My buddy, Jason, rode back up with me on Friday. I picked him up at his apartment in Hyde Park, mere blocks from Barack Obama's home. I informed him (Jason, not Obama) that I was down to about a quarter tank of gas, and we'd stop once we got outside of the Chicago area, where it would be a 30-50 cents per gallon cheaper. No big deal.
But as we always do, Jason and I got into some good conversation, which always makes a drive go faster. I noticed the warning light on my gas gauge around the Indiana/Michigan state line, but once again engrossed in conversation, missed the exit at New Buffalo, where there were multiple gas stations. A few miles down, at the next exit... we had nothing. So we got back on I-94 and once again exited a few miles down. Here there were some signs pointing towards various "resorts", so we followed a country road for about a mile an a half.
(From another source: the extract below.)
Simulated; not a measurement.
{"formula": "Te", "space_group": "R-3", "property": "surface energy and band edges", "of": {"face": "(1 1 -2 0)", "termination": "Te, with Te at 0.69 Å and Te at 1.57 Å beneath it as cut"}, "method": {"name": "r²SCAN+rVV10 on a slab, with HSE06 for the band edges that are marked so", "program": "dft", "known_error": "In our tests on ten faces, ionisation energies were on average 0.4 eV off in HSE06 and 0.8 in r²SCAN, and up to 1.1 and 1.7 too low (MgO), and seven faces' affinities 0.3 and 0.4 eV off on average, and up to 0.9 and 1.2; the surface energy is untested."}, "notes": ["The band edges are the crystal's own, and leave out the face's states in the gap.", "Layers, chains or molecules can stay where the learned potential left them, with forces under the limit, so the outer atoms' moves are unsure.", "The cut breaks 5.9 Te–Te (2.86 Å) bonds per nm², for the two new faces together.", "The slab is bare and stoichiometric. A learned potential (PET-OMat) chose its cut and starting positions, from which r²SCAN+rVV10 relaxed it, with its middle held. A reconstruction may have been missed.", "The values leave out spin–orbit coupling.", "The remaining notes are on the crystal's structure and ground state.", "Without spin–orbit coupling, a narrow gap in r²SCAN+rVV10 of a compound of Sb, Te, Hg or Tl can be too wide as well as too narrow."], "values": {"surface_energy_J_per_m2": 0.38, "ionisation_energy_eV": 4.74, "electron_affinity_eV": 4.15, "ionisation_energy_hse06_eV": 4.87, "electron_affinity_hse06_eV": 3.97, "gap_at_face_eV": 0.37, "empty_surface_states_below_conduction_bottom_eV": 0.22, "tensile_surface_stress_averaged_over_directions_N_per_m": 0.2, "outer_atoms_move_out_from_slab_middle_A": {"Te": -0.52}}, "measured": ["Measured on Te (P3121): electron affinity 4.6 eV.", "Measured on Te (P3121): electron affinity 4.44 eV (298 K).", "Measured on Te (P3121): ionisation energy 4.9 eV (photoemission threshold).", "Measured on Te (P3121): ionisation energy 4.9 eV (sum of gap and electron affinity)."], "structure": {"cell": {"a": 12.228, "c": 4.813}, "sites": [["Te", "18f", 0.0377, 0.2191, 0.1476]], "relaxed_in": "r²SCAN+rVV10", "starting_structure": "a calculated one from the Alexandria database", "slab": {"atoms": 24, "thickness_A": 24.5, "surface_cell": {"a": 4.81, "b": 7.24, "gamma": 77.2}}}, "ground_state": {"method": "r²SCAN+rVV10", "program": "dft", "energy_above_hull_meV_per_atom": 27, "magnetic_order": "none"}, "notes_on_the_results": {"notes": ["Another cut of this face gives 0.29 J/m².", "The remaining notes are on the crystal's structure and ground state.", "The crystal lies 27 meV per atom above another structure of this formula, a measured one (COD 9008580) in space group P3_221, whose strongest bonds, judged by their lengths, form chains."]}, "run_times": {"this_property": ["The learned potential PET-OMat, first guess at the structure, which DFT may not use (6 atoms): 11 s on 4 vCPUs (AMD EPYC).", "The learned potential PET-OMat, screening and relaxations of candidate slabs, 3 runs (at most 128 atoms): from 25 s (1 face) to 2.0 min (14 faces) on 16 vCPUs, summing to 2.9 min.", "r²SCAN+rVV10 relaxation in a fixed cell, 10 runs (cell with vacuum): from 29 s (24 atoms, 20 k-points, 4 steps) to 68 s (36 atoms, 16 k-points, 5 steps) on 16 vCPUs (AMD EPYC), summing to 6.7 min.", "r²SCAN+rVV10 single point, 15 runs (cell with vacuum): from 7 s (18 atoms, 12 k-points) to 53 s (42 atoms, 16 k-points) on 16 vCPUs (AMD EPYC), summing to 5.5 min.", "r²SCAN+rVV10 single point, 3 runs (6 atoms): from 19 s (160 k-points) to 21 s (144 k-points) on 4 vCPUs, summing to 61 s.", "r²SCAN+rVV10 single point with band energies, 5 runs (cell with vacuum): from 31 s (24 atoms, 24 k-points, bands at 29 k-points) to 74 s (42 atoms, 16 k-points, bands at 20 k-points) on 16 vCPUs (AMD EPYC), summing to 4.3 min.", "r²SCAN+rVV10 single point with band energies (6 atoms, 112 k-points, bands at 1 k-point): 9 s on 4 vCPUs (Intel Xeon).", "HSE06 single point with band energies (6 atoms, 112 k-points, bands at 12 k-points): 28 s on 16 vCPUs (AMD EPYC).", "HSE06 single point, 5 runs (cell with vacuum): from 47 s (18 atoms, 12 k-points) to 2.1 min (30 atoms, 9 k-points) on 16 vCPUs (AMD EPYC), summing to 7.0 min.", "Together these used 7.2 vCPU-hours.", "These runs were for 5 cuts of its faces together."]}}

About half of the homes along the way featured Obama yard signs, which was fairly surprising for this pastoral a setting.
We dead-ended at a small town along a railroad line. While at first glance this was a sleepy town, it featured an espresso shop and an art gallery. Surprisingly urbane, if not urban. Unfortunately, I was not in need of coffee or art. What I needed was gasoline, which I suppose makes me no different from the rest of the country. My own lack of energy independence was more urgent, however, and Jason and I looked at each other, trying to guess which direction looked more civilized and might have a gas pump nearby.
We turned left, and immediately Jason spied an Obama field office.
We couldn't find a gas station, but we could find a field office.
Ground game, indeed!
We parked in one of the two remaining gravel parking spaces in front of the little shack... the spaces remaining because they were pretty much under water from hours of rain. Inside was a campaign center that was much better equipped with Obama chum- t-shirts, buttons, bumper stickers- than our typically depleted office in exurban Canton. I identified myself as a fellow campaigner and asked where I could find the nearest gas station. The older gentleman behind the able cocked his head and assumed a bemused expression. This could not be good.
"That would probably be in Sawyer," he said. Go left out the door, and it's two stoplights down."
"About 8 miles," he continued.
I didn't know if we'd make it but, I figured, we at least knew who to call for help if my car sputtered out along the way. As we followed the train tracks we saw pizza places, banks, more art galleries... how on earth did anyone drive to any of these places without gas? We reached the second light (which was only about four miles down, not eight) and turned right. There, clustered around the next exit on 94, were your typical assortment of gas stations and fast food.
Hyperbolic lesson of the day on Obama's ground game: there are more field offices than gas stations in Michigan.